** Selected text follows **

Cyber Essentials is a UK Government-backed certification scheme that helps organisations protect themselves against the most common cyber threats. It requires businesses to implement five basic technical security controls and verify them through an independent assessment. It is the minimum standard of cyber security that every UK business should meet.
The scheme was introduced by the National Cyber Security Centre (NCSC) and is administered through the IASME Consortium. Since 2014, it has been a mandatory requirement for any supplier bidding for UK Government contracts that involve handling sensitive or personal information.
But Cyber Essentials is not just about government contracts. It is increasingly expected by private-sector clients, insurance providers, and partners as evidence that your business takes security seriously.
The Two Levels of Cyber Essentials
Cyber Essentials (Basic)
The standard level involves a self-assessment questionnaire. You answer questions about your security practices and technical controls, and an independent assessor reviews your answers. There is no hands-on technical testing at this level.
What it proves: Your organisation understands the five controls and states that they are implemented.
Cost: Approximately £300–£500 for the assessment, depending on your certification body and organisation size.
Timeline: Most businesses can complete the questionnaire in a few days, though preparation may take weeks if controls are not yet in place.
Cyber Essentials Plus
This is the more rigorous level. In addition to the self-assessment, a qualified assessor performs hands-on technical testing of your systems. They verify that the controls you claim to have are actually working.
The assessor will test a sample of your devices and infrastructure, attempt to access systems without authorisation, verify patch levels, check configurations, and confirm that your defences work in practice — not just on paper.
What it proves: Your controls have been independently verified through technical testing.
Cost: Approximately £1,500–£5,000, depending on the size and complexity of your organisation.
Timeline: The technical assessment typically takes 1–3 days on-site or remotely, but preparation can take several weeks.
Who Needs Cyber Essentials?

** End of Selected text **

**Action item**
Please answer these questions from the text on Cyber Essentials above.
1. Through which body is the scheme administered?
2. What is the approximate cost of the assessment at the Basic level?
3. How long does the technical assessment for Cyber Essentials Plus typically take?

** Given entries follows **

Laboratory data

As measured, ZrSiO4 (at 589 nm, zircon) is found to have a birefringence of 0.05.
As measured, Al2O3 (R-3c, corundum, natural sapphire, optically negative) is found to have a birefringence of 0.008.
CaCO3 (Pnma, at 589 nm, aragonite) was studied experimentally, and its birefringence equals 0.16.
As measured, ZrSiO4 (I41/amd, at 589 nm, zircon, high (non-metamict) type, natural gem) is found to have a birefringence of 0.059.
KAl3(SO4)2(OH)6 (at 589 nm, alunite) was studied experimentally, and its birefringence equals 0.02.
As measured, BaSO4 (at 589 nm, barite, approximate value) is found to have a birefringence of 0.012.
As measured, SiO2 is found to have a birefringence of 0.009.
MgSO4(H2O) (at 589 nm, kieserite, gamma minus alpha) was studied experimentally, and its birefringence equals 0.064.
As measured, MnSiO3 (at 589 nm, rhodonite) is found to have a birefringence of 0.014.
NaBePO4 (at 589 nm, beryllonite) was studied experimentally, and its birefringence equals 0.012.
ZrSiO4 (I41/amd, at 589 nm, zircon, high (fully crystalline, non-metamict) natural gem zircon) was studied experimentally, and its birefringence equals 0.059.
Be3Al2Si6O18 (beryl, common natural beryl, minor alkalis) was studied experimentally, and its birefringence equals 0.006.
As measured, LiNbO3 (R3c, stoichiometric, negative sign) is found to have a birefringence of 0.1.
As measured, Li2SO4(H2O) (P21, at 532 nm) is found to have a birefringence of 0.025.
As measured, TiO2 (I41/amd, at 589 nm, anatase) is found to have a birefringence of 0.061.
S (orthorhombic) was studied experimentally, and its birefringence equals 0.29.
As measured, SiO2 (quartz, gem quartz with mineral inclusions) is found to have a birefringence of 0.009.
As measured, KH2PO4 (at 1064 nm) is found to have a birefringence of 0.034.
As measured, CaMg(CO3)2 (at 589 nm, dolomite) is found to have a birefringence of 0.18.
PbSO4 (at 589 nm, anglesite, gamma minus alpha) was studied experimentally, and its birefringence equals 0.017.
As measured, CuGaSe2 (ne > no) is found to have a birefringence of 0.007.
As measured, Mg5(Si8O20)(OH)2(H2O)8 (paligorskite) is found to have a birefringence of 0.01.
CaMgSiO4 (at 589 nm, monticellite) was studied experimentally, and its birefringence equals 0.017.
As measured, Na3Fe(SO4)3(H2O)3 (at 589 nm, ferrinatrite) is found to have a birefringence of 0.055.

** End of Given entries **

**Written reply**
1. The IASME Consortium.
2. Approximately £300–£500, depending on the certification body and organisation size.
3. 1–3 days, on-site or remotely.